CIO pressures delegates with Back-Wallace wires
Bundles of telegrams sent by local unions urge renomination of Vice President
By Robert Taylor, Pittsburgh Press staff writer
Chicago, Illinois –
Pennsylvania’s CIO unions, backing their leaders in a last-minute drive for Vice President Henry A. Wallace for renomination, have showered the state delegation to the Democratic National Convention with telegrams.
“Don’t let Wallace down,” was the gist of most of the messages.
The wires arrived yesterday for each of the 72 delegates, in batches of half a dozen at a time, while CIO leaders at the convention were rallying their forces in support of the Wallace candidacy.
One delegate counted 62 messages. They poured in, even to U.S. Senator Joseph F. Guffey, who was acting as unofficial manager of the Wallace campaign and who spent most of the day in conference with the Vice President.
Most of the messages to Pittsburgh delegates came from United Steelworkers locals, while others came from units of the United Railroad Workers, United Electrical Radio and Machine Workers, Allied Stone and Clay Products Workers and others.
The telegram blitz featured a day in which CIO leaders poured on steam in the push to whoop up the Wallace campaign.
Some 125 delegates, most of them delegates or alternates, but some of them regional directors of the CIO-sponsored Political Action Committee, attended a special caucus of CIO delegates devoted chiefly to Mr.
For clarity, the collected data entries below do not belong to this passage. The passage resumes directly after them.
Calculated properties

When Hf2CoNiSi2 (R3m) (+1% uniaxial strain along [0001], other dimensions held) is calculated with LDA, the average DOS within approximately ±0.2 eV of the Fermi level is 1.384 states/eV per atom and the highest spin moment of any atom is 0.001 Bohr magnetons.
When Sr2InTaO6 (C2/m) is calculated with LAK (remark: doubtful: it includes the strain energy of another functional's geometry), the formation energy from the elements is -3.06 eV per atom.
We ran PBE+U on MgZn5Se3Te3 (P3m1) and found that its atomic volume is 26.9 Å3/atom.
When Zn3SeTe2 (I-4m2) (-1.2% uniaxial strain along [001]) is calculated with PBEsol, the electron band mass is 0.09 m_0.
When RbKAu6S4 (Cm) (-2.25% uniaxial strain along [001], other dimensions held) is calculated with PBE, the harmonic mean of the directional hole effective masses is 1.473 m_0, the elastic strain energy is 1.106 meV per atom and the σ (uniaxial, tension positive) is -0.499 GPa.
We ran PBE on TiAlO3 (R3c) (remark: doubtful: it includes the strain energy of another functional's geometry) and found that its formation energy from the elements is -2.80 eV per atom.
We ran HSE06@PBE on YIn2N3 (Immm) (+1.6% biaxial strain in the (001) plane) and found that its calculated Eg is 1.00 eV.
When MnFe2Ta2O8 (C2/c) is calculated with r2SCAN, the net magnetization is 0.00 μB/atom.
We ran PBE on VNb2TaC4 (R3m) and found that its formation energy from the elements is -0.57 eV per atom.
When GeSi5 (P3m1) (+2.25% biaxial strain in the (0001) plane) is calculated with optB88-vdW, the atomic volume is 21.7 Å3/atom.
When CuSnO2 (P4mm) is calculated with PBE+D3(BJ), the density is 5.815 g/cc, the average nearest-neighbor distance is 2.032 Å, the a-axis length is 3.847 Å, the unit-cell parameter c is 4.133 Å and the average distance from the Cu site to its 4 nearest neighbors is 1.955 Å.
We ran AM05 on half-Heusler ScPtSb (remark: without LO-TO splitting) and found that its highest phonon wavenumber at q = 0 (without LO–TO splitting) is 229 cm⁻¹.
When 2H-germanium (+2.4% biaxial strain in the (0001) plane, other dimensions held) is calculated with Tersoff (force field), the elastic strain energy is 15.04 meV per atom and the direction-averaged in-plane stress σip (positive for tension) is 4.204 GPa.
We ran PBEsol on AlBN2 (R3m) (+1% uniaxial strain along [0001], other dimensions held) and found that its average nearest-neighbor distance is 1.648 Å, its shortest Al–neighbor distance in the first coordination shell is 1.810 Å and its longest Al–X distance (X = first-shell neighbor) is 1.897 Å.
We ran PBEsol on In5AlN6 (R3) (remark: doubtful: the gap is so narrow that the bands may be inverted) and found that its harmonic mean of the directional hole effective masses is 0.139 m_0.
When Sr2RuSnO6 (I4/m) is calculated with MACE-MPA-0 (machine-learned potential), the lowest ω_opt(Γ) (< 0 if imaginary) is -70.82 cm⁻¹.
When Ga4TeSe2S (P3m1) is calculated with MACE-MPA-0+D3(BJ) (machine-learned potential), the formation energy from the elements is -0.53 eV per atom.
When Hf2ZrSnO8 (P-42m) is calculated with SevenNet-0 (machine-learned potential), the atomic volume is 11.5 Å3/atom.
We ran PBE on Fe5Ga3Al2 (C2/m) and found that its density is 7.109 g/cc, its average nearest-neighbor distance is 2.606 Å, its a-axis length is 8.245 Å, its unit cell dimension b is 3.709 Å, its unit-cell parameter c is 8.286 Å and its β (conventional cell) is 90.44 deg.
When YAlAs2 (P4/mmm) (on the lattice of ScAlAs2) is calculated with WC, the average Fermi velocity is 6.644 10⁵ m/s.
In the lab, unstrained MnSi (B20, P213) shows an ordered moment of 0.4 μB (for Mn, approximate, low-temperature helical phase). We ran PBEsol on B20 manganese monosilicide (-1.2% uniaxial strain along [110]) and found that its average DOS within approximately ±0.2 eV of the Fermi level is 0.687 states/eV per atom, its spin polarization around the Fermi energy is -35.88 %, its highest spin moment of any atom is 0.960 Bohr magnetons, its elastic strain energy is 1.993 meV per atom and its σ (uniaxial, tension positive) is -4.595 GPa.
When LuNi5 (P6/mmm) is calculated with r2SCAN, the average DOS within approximately ±0.2 eV of the Fermi level is 0.776 states/eV per atom, the spin polarization around the Fermi energy is -56.08 % and the highest spin moment of any atom is 0.480 Bohr magnetons.
We ran LAK on SnGe2N4 (P2_1/m) and found that its calculated Eg is 1.93 eV.
We ran MACE-MPA-0 (machine-learned potential) on Hf3Nb3Si2 (R32) and found that its atomic volume is 17.5 Å3/atom.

Calculated properties

Formula & Space group & Functional & Result \\
\hline
Ce$_{2}$SnBr$_{8}$ (cerium tin bromide) & C2/m & r2SCAN+rVV10 & energy above hull 38 meV/atom; cohesive energy 3.96 eV/atom; density 4.89 g/cm³; formation energy with spin-orbit coupling -1.770 eV/atom \\
La$_{5}$Sb$_{4}$As & I4/mmm & r2SCAN+rVV10 & interband ε2 (3 eV) 11; interband ε2 (5 eV) 9.9 \\
CaNiF$_{4}$ (calcium nickel fluoride) & C2/c & r2SCAN+U & bulk over shear modulus 2.19; longitudinal sound speed 6.16 km/s; transverse sound speed 3.29 km/s; mean sound speed 3.67 km/s; Debye temperature 475 K; minimum lattice thermal conductivity 1.3 W/(m K) \\
MgMnO(AsO4) & P212121 & r2SCAN+U & electron density of states mass 1.2 m_e; effective density of conduction states at 300 K 3.2e+19 per cm³; distance to the next conduction band of its spin 0.00 eV; distance to the conduction bottom of the other spin 1.55 eV; hole mass 1.7 m_e; hole density of states mass 1.0 m_e \\
1T-ZrS2 & P-3m1 & r2SCAN+rVV10 & quadrupole coupling size (S) 0.148 MHz; highest NQR line (S) 0.074 MHz \\
C7H10ClN & Pca21 & r2SCAN+rVV10 & field gradient Vzz (N) 2.28 ×10²¹ V/m²; field gradient's asymmetry (N) 0.24; quadrupole coupling size (N) 1.13 MHz; highest NQR line (N) 0.912 MHz; field gradient Vzz (Cl) -4.16 ×10²¹ V/m²; field gradient's asymmetry (Cl) 0.21 \\
Sc6Mn2In & Immm & r²SCAN & largest spin moment within a sphere 3.32 μB \\
HfZn intermetallic & Cmcm & r²SCAN & mean Bader basin volume (Hf) 17.3 Å³; mean Bader basin volume (Zn) 18.9 Å³ \\
Nb$_{12}$VAl$_{3}$ intermetallic & Pmmm & r²SCAN & states at the Fermi level 1.05 per eV per atom \\
Dy-211 (BaDy$_{2}$CuO$_{5}$) & - & r2SCAN shifted to the HSE06 gap & refractive index at 589 nm (along a) 2.09; refractive index at 589 nm (along b) 2.08; refractive index at 589 nm (along c) 1.98 \\
HfZr$_{2}$Ga$_{9}$ intermetallic & P4/mmm & r²SCAN & plasma frequency 7.26 eV; rms Fermi velocity 9.78 ×10⁵ m/s; resistivity times mean free path 9.74 ×10⁻¹⁶ Ω m²; lowest plasma frequency 7.25 eV; highest plasma frequency 7.30 eV; resistivity times mean free path along best axis 9.70 ×10⁻¹⁶ Ω m² \\
K$_{2}$(N$_{3}$)Cl & P4/mbm & r2SCAN shifted to the HSE06 gap & refractive index at long wavelengths 1.68; electronic permittivity 2.83; refractive index at 589 nm 1.71; birefringence at long wavelengths 0.240; birefringence at 589 nm 0.266; Abbe number 31 \\
Sc$_{2}$MgRh$_{4}$Al intermetallic & P4/mmm & r²SCAN & reflectance (450 nm) 41 %; reflectance (550 nm) 43 %; reflectance (633 nm) 61 %; reflectance (650 nm) 62 % \\
Hf$_{2}$TaVGe$_{2}$ (hafnium tantalum vanadium germanide) & Immm & r²SCAN & field gradient Vzz (Ge) 2.05 ×10²¹ V/m²; field gradient's asymmetry (Ge) 0.02; quadrupole coupling size (Ge) 9.72 MHz; highest NQR line (Ge) 1.62 MHz \\
Zr$_{3}$Ir$_{2}$CuZnAl$_{2}$ & Amm2 & r²SCAN & quadrupole coupling size (Zn) 7.66 MHz; highest NQR line (Zn) 2.04 MHz; field gradient Vzz (Al) 1.47 ×10²¹ V/m²; field gradient's asymmetry (Al) 0.87; quadrupole coupling size (Al) 5.21 MHz; highest NQR line (Al) 1.41 MHz \\
Cr$_{2}$TiSe$_{4}$ (chromium titanium selenide) & C2/m & r²SCAN & nearest neighbours (Cr–Se) 2.50 Å; nearest neighbours (Ti–Se) 2.60 Å \\
ScMgRh$_{5}$P$_{2}$ (scandium magnesium rhodium phosphide) & P4/mmm & r²SCAN & energy of formation -0.8 eV/atom \\
FePdPt$_{4}$ intermetallic & P4/mmm & r²SCAN & site moments (Fe) 3.35 μB; site moments (Pd) 0.26 μB \\
ZrRhGa intermetallic & P6$_{3}$/mmc & r²SCAN & unscreened plasma energy of free electrons 4.77 eV; least unscreened plasma energy over polarisations 4.18 eV; lowest plasmon 16.67 eV; plasmonic quality −ε1/ε2 at 633 nm 0.09; sunlight absorbed by an opaque piece 40 %; daylight through a 10 nm film 27 % \\
K$_{2}$NiZr$_{2}$F$_{12}$·6H$_{2}$O & P2$_{1}$/c & HSE & theoretical least direct gap 6.57 eV \\
Li$_{3}$MoCl$_{6}$ (lithium molybdenum chloride) & P$\bar{3}$1c & r2SCAN+U & electron density of states mass 7.4 m_e; effective density of conduction states at 300 K 5e+20 per cm³; distance to the next conduction band of its spin 0.00 eV; distance to the conduction bottom of the other spin 0.34 eV; hole mass 3.8 m_e; hole density of states mass 8.4 m_e \\
ZnGaON & Pmc2$_{1}$ & r²SCAN & quadrupole coupling size (Ga) 45.7 MHz; highest NQR line (Ga) 23.1 MHz; field gradient Vzz (O) 3.66 ×10²¹ V/m²; field gradient's asymmetry (O) 0.65; quadrupole coupling size (O) 2.26 MHz; highest NQR line (O) 0.634 MHz \\
Sr$_{2}$TbRuO$_{6}$ (strontium terbium ruthenium oxide) & P2$_{1}$/c & r²SCAN & electron density of states mass 1.9 m_e; effective density of conduction states at 300 K 6.7e+19 per cm³; distance to the next conduction band of its spin 0.34 eV; hole mass 3.7 m_e; hole density of states mass 5.0 m_e; effective density of valence states at 300 K 2.8e+20 per cm³ \\
SrCuGaSi$_{2}$ (strontium copper gallium silicide) & I$\bar{4}$m2 & r²SCAN & energy of formation -0.3 eV/atom \\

Computed values

With r²SCAN + Boltzmann transport with a constant mean free path, we obtain for K3Hg11 (Immm) (r2SCAN structure, axes a < b < c) (remark: not checked against measurements) a three-axis average of the transverse orbital MR at a field-mean free path product of 100 T nm of 7.2 %, a three-axis average of the transverse orbital MR at a field-mean free path product of 1000 T nm of 130 %, an orbital contribution to the longitudinal magnetoresistance at Bλ = 100 T nm, averaged over x, y and z of 4.0 % and an orbital contribution to the longitudinal magnetoresistance at Bλ = 1000 T nm, averaged over x, y and z of 47 %.
With ωB97M-V//ωB97X-D3(BJ), we obtain for the gas-phase dissociative ionization e⁻ + Me2SO → CH3SO + CH3⁺ + 2 e⁻ (parent molecule: dimethyl sulfoxide) (remark: not checked against measurements) a thermochemical threshold Eth(0 K) of 11.96 eV.
With rev-vdW-DF2, we obtain for the reaction cymene* + O* → cyclo[C(CH(CH2)(CH3))CHCHC(CH3)CHCH]* + OH* on Ru(10-15) (cymene: p-cymene) a TS C···H distance (bond cleavage) of 1.52 Å, a H-O separation at the saddle point for the nascent bond of 1.23 Å, an absolute value of the transition-state imaginary frequency, frozen slab of 1408 cm-1, a net Bader charge of the adsorbate at the transition state of -1.03 e and a ΔE_ZPE‡ for the forward reaction of -0.17 eV.
With B2GP-PLYP-D3(BJ)//ωB97X-D3(BJ), we obtain for the gas-phase dissociative electron attachment e⁻ + ZnMe(NC4H8) → ZnMe + NC4H8⁻ (ligand: pyrrolidino) (remark: not checked against measurements) a thermochemical threshold Eth(0 K) of 2.43 eV.
With r²SCAN ΔSCF, we obtain for a Zn atom (neighbours O at 2.02 and 2.09 Å; H at 1.63 and 1.70 Å; nearest metal Ga at 3.08 Å; 1.54 Å from the defect) at an O vacancy holding two H (charge 0; as two H on metals; the missing O was bonded to 1 Ga and 2 Zn; nearest metals Zn at 1.5 Å, Zn at 2.7 Å, Zn at 2.8 Å, Zn at 3.5 Å and Ga at 3.5 Å) in InGaZnO₄ with an amorphous structure (remark: not checked against measurements; a learned potential made the glass; the structure isn't a minimum in HSE06; includes a lasting rearrangement of the glass) a Zn 2p XPS binding energy shift vs. the mean over Zn atoms in the defect-free film of 0.48 eV.
Calculations on SrSnO₃ perovskite ((001) film at +1% biaxial strain, space group Pnma) with HSE06 on r²SCAN+rVV10 geometries (remark: not checked against measurements) yield a calculated energy gap of 3.49 eV.
Calculations on AlCl₃ adspecies on the Al termination of Al₃Ti(110) with rev-vdW-DF2 (remark: this method missed its lab check) yield a chemisorption or physisorption energy (negative if bound) of -2.06 eV and a reaction energy of formation from solid aluminum, gaseous HCl and gaseous H₂ of -5.07 eV.
Calculations on Ti on the Al sublattice at the Σ5 (210)[001] symmetric tilt GB of Cu3Au-type Al₃Sc (substituting for Al 2.9 Å from the boundary plane, one solute atom per 1.12 nm²) with r²SCAN (remark: not checked against measurements) yield a ΔE_seg from a substitutional site in bulk Al₃Sc (negative = attractive) of -0.43 eV.
With r²SCAN+rVV10, we obtain for H-passivated Si(111) (one H per top Si atom) in which 7.8 H/nm² have been swapped for I (1.15 nm² cell) (remark: from a provisional projection) an initial-state average ICOHP of the back bonds to Si left unbroken, for surface Si that gains 1 added I neighbors of -5.55 eV and a mean ICOHP of the intact Si–Si back bonds after modification, for surface Si bonded to 1 added I of -5.49 eV.
With RPBE on rescaled rev-vdW-DF2 geometries, we obtain for Ti(0001) with one Ti atom 2.2 Å below the surface replaced by C (remark: the same calculation in rev-vdW-DF2 missed its lab check on pure metals; magnetic, but relaxed without spin; a whole plane shifted sideways, so it may depend on the slab's size; metastable, as a structure with a displaced host atom lies over 1 eV lower; reference state: metastable, as a structure with a displaced host atom lies over 1 eV lower) a ΔE_seg (this site minus the equivalent site at 4.5 Å depth) of -0.18 eV.
With r²SCAN, we obtain for a free-standing 1.78 nm thick (111) film of Ir (Fm-3m) (8 atomic layers, with 7.8 N atoms/nm² adsorbed in an ordered layer on the top face, 300 K, current along [10-1], by projection on atomic spheres) (remark: the adsorbed layer is unstable against desorbing as molecules) a G_ads/G_total (ballistic, adsorbed N) of 1.1 %, a fraction of the ballistic conductance carried by layer 1 from the top of 10.3 %, a fraction of the ballistic conductance carried by layer 2 from the top of 12.6 %, a fraction of the ballistic conductance carried by layer 3 from the top of 11.1 %, a fraction of the ballistic conductance carried by layer 4 from the top of 11.6 % and a fraction of the ballistic conductance carried by layer 5 from the top of 12.2 %.
Calculations on anatase TiO2 with 1 Ba for Ti and 2 interstitial H in 8 formula units (lowest arrangement found, stress-free, space group Cm, the ideal anatase cell's axes a ≤ b) with PBEsol on r²SCAN+rVV10 geometries (remark: not checked against measurements) yield an average Born effective charge of O along the a axis of -2.88 e, a mean Born charge of oxygen in the b direction of -2.89 e, a mean cc component of the Born effective charge tensor of O of -2.70 e, an average Born effective charge of H along the a axis of 0.47 e, a mean Born charge of hydrogen in the b direction of 0.52 e and a mean cc component of the Born effective charge tensor of H of 0.37 e.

Wallace.
Cheering delegates behind closed doors – reporters were barred – were urged to go back and contact their state delegates on behalf of the Vice President’s campaign.
The meeting was hardly over before it was reported that President Roosevelt, in communication with National Chairman Robert Hannegan, had given his approval to the candidacy of Senator Harry S. Truman (D-MO), on whom the opposition to Mr. Wallace has settled.
Definitely want Wallace
CIO leaders were reported not averse to Mr. Truman, in the event of his nomination, but they held out stoutly for Mr. Wallace as the only candidate they were willing to discuss for second place on the ticket.
“We want Wallace,” Sidney Hillman, chairman of the Political Action Committee, said as he entered the CIO caucus. “That’s the only statement there is to make.”
Mr. Hillman, CIO President and delegate-at-large from Pennsylvania Philip Murray, and president of the United Auto Workers R. J. Thomas addressed the CIO delegates, who comprised less than five percent of the total delegates and alternates.
Among CIO delegates
Pennsylvania had one of the largest state delegates in the CIO group, with 11 of the 144 delegates and alternates listed as CIO members, relatives of members or officers or employees of CIO organizations.
In addition to Mr. Murray, they included Joseph A. Donoghu of Pittsburgh (alternate delegate-at-large, chairman of Pennsylvania Political Action Committee), John T. Akinson of Aliquippa (alternate), and State Senator John H. Dent of Jeannette (former Rubber Workers official).
Others were Angelo Pasquarella of Philadelphia (Amalgamated Clothing Workers, alternate), Joseph Kane (employee in Philadelphia of the Political Action Committee, delegate), Ernest Palmer Jr, of Delaware County (delegate), John J. Malick of Delaware Country (alternate), Irene A Stackhouse of Bucks County (alternate and wife of a CIO member), James W. Batz of Berks County (member of the Hosiery Workers Union, alternate).